In this project we will investigate the exponential distribution in R and compare it with the Central Limit Theorem. The exponential distribution can be simulated in R with rexp(n, lambda) where lambda is the rate parameter. The mean of exponential distribution is 1/lambda and the standard deviation is also 1/lambda. Set lambda = 0.2 for all of the simulations. We will investigate the distribution of averages of 40 exponentials. Note that we will need to do a thousand simulations.
We set the seed for reproducibility, then define the lambda, number of exponentials, and the number of simulations to run.
library(tidyverse)
## Warning: package 'tidyverse' was built under R version 3.4.1
## Loading tidyverse: ggplot2
## Loading tidyverse: tibble
## Loading tidyverse: tidyr
## Loading tidyverse: readr
## Loading tidyverse: purrr
## Loading tidyverse: dplyr
## Warning: package 'ggplot2' was built under R version 3.4.1
## Warning: package 'tidyr' was built under R version 3.4.1
## Warning: package 'readr' was built under R version 3.4.1
## Warning: package 'purrr' was built under R version 3.4.1
## Warning: package 'dplyr' was built under R version 3.4.1
## Conflicts with tidy packages ----------------------------------------------
## filter(): dplyr, stats
## lag(): dplyr, stats
set.seed(20)
lambda <- 0.2
n <- 40
sims <- 1000
We run the simulations/replications and then calculate the mean.

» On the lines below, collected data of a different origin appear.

Estimated by a model fitted to DFT

- tetragonal NbP (001) on top of orthorhombic Ca2Si (100): surrogate r2SCAN+rVV10 (remark: this method failed a lab check: work of separation) work of separation 1.96 J/m²
- tetragonal NbAs (001) on top of orthorhombic ScAlO3 (100): surrogate r2SCAN+rVV10 (remark: this method failed a lab check: work of separation) work of separation 2.24 J/m²
- cubic CoSi2 (111) on top of β-BeO2H2 (001): surrogate r2SCAN+rVV10 (remark: this method failed a lab check: work of separation) work of separation 0.48 J/m²
- NaCl-type ThGe (100) on top of cubic AlAs (110): surrogate r2SCAN+rVV10 (remark: this method failed a lab check: work of separation) work of separation 1.07 J/m²
- Im-3m Mo(110) on P6/mmm LaCu2(10-11): surrogate r2SCAN+rVV10 work of separation 3.12 J/m²
- I4/mmm MoSi2(001) on C2/m In2Si2O7(010): surrogate r2SCAN+rVV10 (remark: this method failed a lab check: work of separation) work of separation 2.53 J/m²
- Fe(110) on NaTaO3(120) (orthorhombic perovskite structure): surrogate r2SCAN+rVV10 (remark: this method failed a lab check: a work of adhesion's change between two substrates) work of separation 1.07 J/m²
- cubic DyH2 (111) on top of cubic SrHg (110): surrogate r2SCAN+rVV10 work of separation 1.11 J/m²
- cubic TbHg (100) on top of hexagonal Mg (0001): surrogate r2SCAN+rVV10 work of separation 1.65 J/m²
- I4/mcm CuAl2(101) on P-3m1 Ag2BaS2(0001): surrogate r2SCAN+rVV10 (remark: this method failed a lab check: work of separation) work of separation 1.31 J/m²
- MAX-phase Ti2AlN (0001) on top of hexagonal Pt2Si3 (0001): surrogate r2SCAN+rVV10 work of separation 4.28 J/m²
- cubic CaS (100) on top of cubic ZnS (100): surrogate r2SCAN+rVV10 work of separation 0.6 J/m²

Estimated by a model fitted to DFT

When Pmmn Cu3Al(100) on Pm-3m TiRu(110) is calculated with estimated r²SCAN+rVV10, the ideal work of separation is 4 J m-2.
When Al(111) on a lithium niobate-structured LiTaO₃(112̄0) substrate is calculated with estimated r²SCAN+rVV10 (remark: this method failed a lab check: a work of adhesion's change between two substrates), the ideal work of separation is 1.4 J m-2.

Calculated results with some random noise added

crystal & space group & system & method & remark & result \\
\hline
monoclinic HfO2 & P21/c & vacancy of Hf next to interstitial Li & approximate DFT-HSE06 & the host may rearrange around v_Hf–Li_i(+2); a lower state of v_Hf–Li_i(+2) may be missing; v_Hf(+1) can rearrange into a lower defect; the host may rearrange around v_Hf(+1); a lower state of v_Hf(+1) may be missing & binding energy Eb for V_Hf (q = +1) + Li_i (q = +1) → (V_Hf–Li_i) (q = +2) (positive means attraction) 1.39 eV \\
wurtzite GaN & P63mc & Cd on Ga's site next to interstitial Li & approximate DFT-HSE06 & - & binding energy Eb for Cd_Ga (q = 0) + Li_i (q = +1) → (Cd_Ga–Li_i) (q = +1) (positive means attraction) -0.08 eV \\
wurtzite aluminium nitride & P63mc & lithium–scandium defect pair (Li_Al–Sc_Al) & approximate DFT-HSE06 & - & binding energy Eb for neutral defects (positive means attraction) -0.39 eV \\
C (carbon) & Fd-3m & germanium–carbon defect pair (Ge_C–C_i) & approximate DFT-HSE06 & - & binding energy Eb for neutral defects (positive means attraction) 1.78 eV \\
HfSiO4 & I41/amd & N on O's site next to Ti on Hf's site & approximate DFT-HSE06 & - & binding energy Eb for N_O (q = +2) + Ti_Hf (q = 0) → (N_O–Ti_Hf) (q = +2) (positive means attraction) 0.88 eV \\
theta-aluminium oxide & - & hafnium–vacancy defect pair (Hf_Al–V_Al) & approximate DFT-HSE06 & - & binding energy Eb for Hf_Al (q = +1) + V_Al (q = 0) → (Hf_Al–V_Al) (q = +1) (positive means attraction) 1 eV \\
CuAu-type InGaAs2 & - & beryllium–vacancy defect pair (Be_Ga–V_Ga), alloy in an ordered configuration & approximate DFT-HSE06 & Be_Ga–v_Ga(0) can rearrange into a lower defect; the host may rearrange around Be_Ga–v_Ga(0); Be_Ga–v_Ga can rearrange into a lower defect; v_Ga can rearrange into a lower defect & binding energy Eb for Fermi level at the valence band maximum (positive means attraction) 0.45 eV \\
ZB gallium monoarsenide & - & gallium–zinc defect pair (Ga_As–Zn_Ga) & approximate DFT-HSE06 & - & binding energy Eb for Ga_As (q = +1) + Zn_Ga (q = -1) → (Ga_As–Zn_Ga) (q = 0) (positive means attraction) 0.31 eV \\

Surrogate-model predictions

Compound, System, Functional, Remark, +3/+1 ionization level above the VBM [eV]
m-HfO2, first-neighbour pair formed by the Se_O substitutional defect and Lu at a site normally held by Hf, ML-predicted HSE06, shallow levels aren't counted, 1.41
Estimated by a model fitted to DFT

formula  system  theory  remark  (1+/0) CTL above the VBM [eV]
diamond cubic silicon  copper–beryllium complex (Cu(i)–Be(i))  estimated DFT-HSE06  shallow levels aren't counted  0.99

Read every value below as a machine-learned estimate of what the stated method would give, not as a calculation or measurement. Some random noise has been added.

The ML-estimated hybrid DFT (HSE06) binding energy (positive if they attract) (between neutral defects) for Cl on C's site next to La on Si's site in 3C-SiC (F-43m) is 2.88 eV.
Density functional theory with ML-estimated DFT (r2SCAN) puts the work of separation after relaxation for the Ca(111)/ScB2(10-11) interface after the addition of 1.2e15 Al atoms per square centimetre (remark: not checked against measurements) at about 1.6 J/m2.
The attachment energy (one extra neutral interstitial joining a neutral cluster, positive if bound) for the F_i defect held at a vacancy decorated with one Sb on adjacent substitutional sites in Ge (germanium), according to ML-estimated hybrid DFT (HSE06), is 1.58 eV.
Modelling Sc(0001) bonded to B-terminated ZrB2(0001) with 13.2 Zr atoms per square nanometre in between (remark: not checked against measurements) with ML-estimated DFT (r2SCAN), one finds that the relaxed work of separation (impurity left on the energetically preferred surface) is 3.5 J/m2.

Estimated by a model fitted to DFT

| Compound | Functional | Remark | Work of separation [J/m²] |
|---|---|---|---|
| Ga (111) covered by Ti (10-11) | ML-estimated r2SCAN+rVV10 | - | 3.5 |
| Cmce Ga(001) on P63/mmc Pm(0001) | ML-estimated r2SCAN+rVV10 | - | 2.5 |
| PtIn₂ (111) covered by TiGa₃ (001) | ML-estimated r2SCAN+rVV10 | - | 2 |
| NbRu (110) covered by TiC (100) | ML-estimated r2SCAN+rVV10 | - | 3.7 |
| Pm-3n Mo3Si(100) on P4/mbm RbAlF4(111) | ML-estimated r2SCAN+rVV10 | this method failed a lab check: work of separation | 0.6 |
| C-type Pr₂O₃ (110) covered by CoPt (001) | ML-estimated r2SCAN+rVV10 | this method failed a lab check: work of separation | 2 |
| P4/mbm V3B2(110) on P4/nmm BaHCl(101) | ML-estimated r2SCAN+rVV10 | this method failed a lab check: work of separation | 1.4 |
| FeGa₃ (111) covered by CoSn (0001) | ML-estimated r2SCAN+rVV10 | this method failed a lab check: work of separation | 3.1 |
| Sb₂S₃ (101) covered by Pb (100) | ML-estimated r2SCAN+rVV10 | this method failed a lab check: work of separation | 0.4 |
| Re (10-11) covered by Pt (111) | ML-estimated r2SCAN+rVV10 | - | 6.2 |
| Pnnm CuSe2(101) on Pm-3m CsHgF3(100) | ML-estimated r2SCAN+rVV10 | this method failed a lab check: work of separation | 0.7 |
| CsH (110) covered by FeAl₆ (100) | ML-estimated r2SCAN+rVV10 | this method failed a lab check: work of separation | 1.1 |
| hexagonal MoTe₂ (0001) covered by Sc₃InN (110) | ML-estimated r2SCAN+rVV10 | this method failed a lab check: work of separation | 1.2 |
| BiInO₃ (100) covered by ScRh₃ (100) | ML-estimated r2SCAN+rVV10 | this method failed a lab check: work of separation | 2.4 |
| CuInS₂ (110) covered by NbGa₃ (001) | ML-estimated r2SCAN+rVV10 | this method failed a lab check: work of separation | 1.4 |
| CaF₂ (111) covered by SnTe (100) | ML-estimated r2SCAN+rVV10 | - | 0.2 |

Calculated results with some random noise added

Formula & Space group & System & Theory & Remark & Result \\
\hline
monoclinic HfO2 & - & Y-on-Hf substitution adjacent to Si occupying one Hf site & approximate HSE06 & the host may rearrange around Si_Hf–Y_Hf(+1) & thermodynamic charge transition level (+1/0) from the valence band 0.26 eV \\
HfZrO4 & Pc & nearest-neighbor pair of interstitial H and a La_Zr substitution, an ordered alloy & approximate HSE06 & - & location of ε(+1/0) above the valence band edge 0.82 eV \\
wurtzite AlN & - & B in place of one Al atom next to Zr on the Al site & approximate HSE06 & some electrons of B_Al–Zr_Al(-2) may be the host's own & energy of the -1/-2 transition above the valence band top 5.56 eV \\
α-Al2O3 & R-3c & Ge replacing an Al atom next to Hf at an Al site & approximate HSE06 & some electrons of Ge_Al–Hf_Al(-4) may be the host's own; Ge_Al–Hf_Al(-4) may not be converged; the host may rearrange around Ge_Al–Hf_Al(-4) & position of the -2/-4 level above the VBM 7.98 eV \\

Estimated by a model fitted to DFT

{"compound": "LaPd3(110) [Pm-3m] deposited on Y2C3(110) [I-43d]", "method": "ML-estimated r2SCAN+rVV10", "W_sep [J/m^2]": 3.17}
{"compound": "Mo(110)/Ni2Si(101) (Co2Si structure) interface", "method": "ML-estimated r2SCAN+rVV10", "remark": "this method has passed no lab check, and failed one on pairs that react", "W_sep [J/m^2]": 4.64}
{"compound": "Fm-3m ZrN(100) on Pm-3m LuPd(100)", "method": "ML-estimated r2SCAN+rVV10", "W_sep [J/m^2]": 3.37}
{"compound": "TiB2(10-11) [P6/mmm] deposited on HfB2(0001) [P6/mmm]", "method": "ML-estimated r2SCAN+rVV10", "W_sep [J/m^2]": 4.9}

Machine-learning estimates, not calculations

[estimated r2SCAN] monoclinic HfO₂ (P2₁/c, #14), Bᵢ migration, singly negative: migration barrier = 1.73 eV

Estimated by a model fitted to DFT

Q: What does estimated HSE06 hybrid DFT give for Li on Hf's site next to interstitial N in monoclinic HfO2 (space group P21/c) (remark: shallow levels aren't counted)?
A: The transition level above valence band (-4/-6) is 4.31 eV.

Machine-learning estimates, not calculations

crystal	theory	remark	W_sep [J m-2]
fcc Cu(100)/hexagonal AuSn(101̄0)	ML-estimated r2SCAN+rVV10	-	2.1
Fm-3m LaN(100) on F-43m CuI(100)	ML-estimated r2SCAN+rVV10	-	1
Ga(010) on LaPO4(001) (monazite structure)	ML-estimated r2SCAN+rVV10	this method failed a lab check: a work of adhesion's change between two substrates	0.6
monoclinic Ir₄Si₅(001)/bcc Na(100)	ML-estimated r2SCAN+rVV10	-	1.5
hexagonal Sm(0001)/rhombohedral La₄Ti₃O₁₂(0001)	ML-estimated r2SCAN+rVV10	this method failed a lab check: work of separation	1.8
monoclinic TaS₃(101̄)/tetragonal NbAs(001)	ML-estimated r2SCAN+rVV10	-	2.2
Pm-3m ScRh3(110) on P21/c LaTaO4(001)	ML-estimated r2SCAN+rVV10	this method failed a lab check: work of separation	1.9
hexagonal Nb₂GaC(101̄0)/bcc Mo(110)	ML-estimated r2SCAN+rVV10	-	2.9
AlB2-type YSi₂(112̄0)/tetragonal FePd(101)	ML-estimated r2SCAN+rVV10	-	2.7
cubic YZn(100)/orthorhombic FeAl₆(001)	ML-estimated r2SCAN+rVV10	-	2.8
orthorhombic Ti₆Ge₅(010)/C49 ZrSi₂(010)	ML-estimated r2SCAN+rVV10	-	3.1
Be(0001) on TiAl-ended Ti3AlN(111) (antiperovskite structure)	ML-estimated r2SCAN+rVV10	this method has passed no lab check, and failed one on pairs that react	3.8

Calculated results with some random noise added

approximate HSE06 gives Sc on Hf's site next to Y on Hf's site in monoclinic HfO2 (P21/c) a binding energy Eb (Sc_Hf⁻ + Y_Hf⁻ → (Sc_Hf-Y_Hf)²⁻, isolated defects minus complex) of -0.13 eV.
Estimated by a model fitted to DFT

Calculations on Be(0001) on VB(111) (CrB structure) with estimated r2SCAN+rVV10 (remark: this method has passed no lab check, and failed one on pairs that react) yield a work of separation W_sep of 4.33 J/m².

Calculations on Si(100) covered by LaRh2(100) with estimated r2SCAN+rVV10 (remark: this method failed a lab check: work of separation) yield a work of separation W_sep of 3.91 J/m².

With estimated r2SCAN+rVV10, we obtain for Pbcn V2C(010) on Pm-3m TbHg(111) a work of separation W_sep of 3.36 J/m².

With estimated r2SCAN+rVV10, we obtain for P4/nmm Ta2Se(001) on P63/m Nb3Se4(10-10) a work of separation W_sep of 0.98 J/m².

Calculations on Lu2WO6(101) covered by HoTl(110) with estimated r2SCAN+rVV10 (remark: this method failed a lab check: work of separation) yield a work of separation W_sep of 2.12 J/m².

Calculations on MgCu2(100) covered by Ti5Si4(101) with estimated r2SCAN+rVV10 yield a work of separation W_sep of 2.95 J/m².

Calculations on ZnSnP2(101) covered by Cr2AlC(10-10) with estimated r2SCAN+rVV10 (remark: this method failed a lab check: work of separation) yield a work of separation W_sep of 1.58 J/m².

With estimated r2SCAN+rVV10, we obtain for Pbca ZnSb(010) on F-43m LiAlSi(110) a work of separation W_sep of 1.23 J/m².

With estimated r2SCAN+rVV10, we obtain for RuAl(110) covered by Tl(0001) a work of separation W_sep of 2.03 J/m².

With estimated r2SCAN+rVV10, we obtain for YRh2(100) covered by CrB4(101) a work of separation W_sep of 3.94 J/m².

Calculations on Fddd RuAl2(001) on I41/a SrZnF4(001) with estimated r2SCAN+rVV10 yield a work of separation W_sep of 0.87 J/m².

With estimated r2SCAN+rVV10, we obtain for Mg2GeO4(111) covered by Ca2SnO4(010) a work of separation W_sep of 2.42 J/m².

Surrogate-model predictions

crystal & symmetry & case & functional & remark & result \\
\hline
o-hafnium(IV) oxide & Pca2$_1$ & (P$_\text{Hf}$–Mg$_\text{Hf}$) defect complex & ML-estimated HSE06 & - & binding energy of the complex (> 0 is attractive) for Mg$_\text{Hf}^{×}$ + P$_\text{Hf}^{•}$ → (Mg$_\text{Hf}$–P$_\text{Hf}$)$^{•}$ 1.18 eV \\
4H-carborundum & P6$_3$mc & (Ni$_\text{i}$–Ga$_\text{Si}$) defect complex & surrogate HSE06 & - & binding energy of the complex (> 0 is attractive) for Ga$_\text{Si}$′ + Ni$_\text{i}^{•}$ → (Ga$_\text{Si}$–Ni$_\text{i}$)$^{×}$ 0.84 eV \\
α-aluminum(III) oxide & R$\bar{3}$c & (Cu$_\text{i}$–V$_\text{O}$) defect complex & ML-HSE06 & shallow levels aren't counted & (0/1-) level relative to the valence band maximum 6.95 eV \\
monoclinic zirconium(IV) oxide & P2$_1$/c & (V$_\text{Zr}$–Y$_\text{Zr}$) defect complex & ML-predicted HSE06 & - & binding energy of the complex (> 0 is attractive) for neutral defects 0.03 eV \\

In place of calculations or measurements, all entries below give a machine-learned model's estimate of what the named method would yield. Some random noise has been added.

Going by estimated HSE06, the binding energy for an extra Sc atom between lattice sites with substitutional Ba on the Sn site as its nearest neighbour in litharge-type SnO (remark: all defects neutral) should be about 0.8 eV.
The estimated HSE06 data give the binding energy (neutral pair relative to its separate neutral parts, positive if bound) for the Br-on-Se substitution as a nearest neighbour of B at an interstitial site in WSe2 (P63/mmc) as about 0.8 eV.
The predicted relaxed adhesion energy (work per area to split the interface, minimized over which surface keeps the impurity) for the Re(0001)/NbN(001) (rock salt structure) junction incorporating 4.1 atoms of H per square nanometre (remark: this method has passed no lab check, and failed one on pairs that react), using estimated r2SCAN+rVV10, is about 2.5 J/m².
The estimated HSE06 data give the pairwise binding energy for a single Cl atom replacing P as a nearest neighbour of a single Y atom replacing In in InP (remark: all defects neutral) as 1.07 eV.
With estimated HSE06, the pairwise binding energy for the Cu interstitial immediately neighbouring Pd on the Si sublattice in SiGe (F-43m) (remark: all defects neutral) is 1.7 eV.
The estimated HSE06 data give the pair stabilization energy (energy saved by combining two neutral defects into a neutral complex) for the nearest-neighbour configuration of Cu occupying one Sn site and the Si-on-Sn substitution in litharge-type SnO as 1.2 eV.
The table lists the estimated r2SCAN interface segregation energy (referenced to the dopant inside the semiconductor, negative if the best interface site attracts it) for B at an interstitial site at the plane of contact between NiGe (MnP type) and Si(111) (remark: an idealized interface) as -3.1 eV.
The estimated r2SCAN functional places the interface segregation energy (referenced to the dopant inside the semiconductor, negative if the best interface site attracts it) for interstitial Li at the ZrNi2Si2/Si(001) interface (remark: an idealized interface) at about -0.75 eV.
In the estimated HSE06 description of a monovacancy in Ge after capturing a single Ni interstitial, the neutral-state binding energy is about 3.0 eV.
Estimated r2SCAN segregation energy (final minus initial energy as the dopant leaves the semiconductor interior for the best interface site) for one Ta atom in an interstitial position in the interfacial region of amorphous Lu0.8Ti0.2O1.6/Si(001) (remark: an idealized interface; a learned potential made the glass): 0.38 eV.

sim_exe <- replicate(sims, rexp(n, lambda))
mean_sim_exe <- apply(sim_exe, 2, mean)
hist(mean_sim_exe, xlab = "Average Exponentials", main = "Distribution of the Average Exponentials", breaks = 20)
abline(v = mean(mean_sim_exe), lwd = "5", col = "blue")
We can calculate the simulated mean and then the theoretical mean to compare the two. We see that both the theoretical and simulated means are very close at almost 5.
sim_mean <- mean(mean_sim_exe)
sim_mean
## [1] 4.963828
theoretical_mean <- 1/lambda
theoretical_mean
## [1] 5
Again we can see that our simulated and theoretical variances are very close, at almost 0.6 for each.
sim_variance <- (sd(mean_sim_exe))^2
sim_variance
## [1] 0.5919712
theoretical_variance <- (1/lambda)^2 / n
theoretical_variance
## [1] 0.625
Next we are looking at the distribution, which falls into a relatively normal distribution. We can see the min and max at about 3 and 8.
min(mean_sim_exe)
## [1] 2.911542
max(mean_sim_exe)
## [1] 8.392128
hist(mean_sim_exe, prob = TRUE, xlab = "Average Exponentials", main = "Distribution of the Average Exponentials", xlim = c(floor(min(mean_sim_exe)), ceiling(max(mean_sim_exe))))
hist(mean_sim_exe, prob = TRUE, xlab = "Average Exponentials", main = "Distribution of the Average Exponentials", breaks = 40)
lines(density(mean_sim_exe), col = "blue")
abline(v = mean(mean_sim_exe), lwd = "5", col = "blue")
qqnorm(mean_sim_exe)
qqline(mean_sim_exe, col = 4)
The bulk of the middle of the graph shows how our numbers align and follow a normal distribution. This is approximately normal with some variation out at the extremes of the values.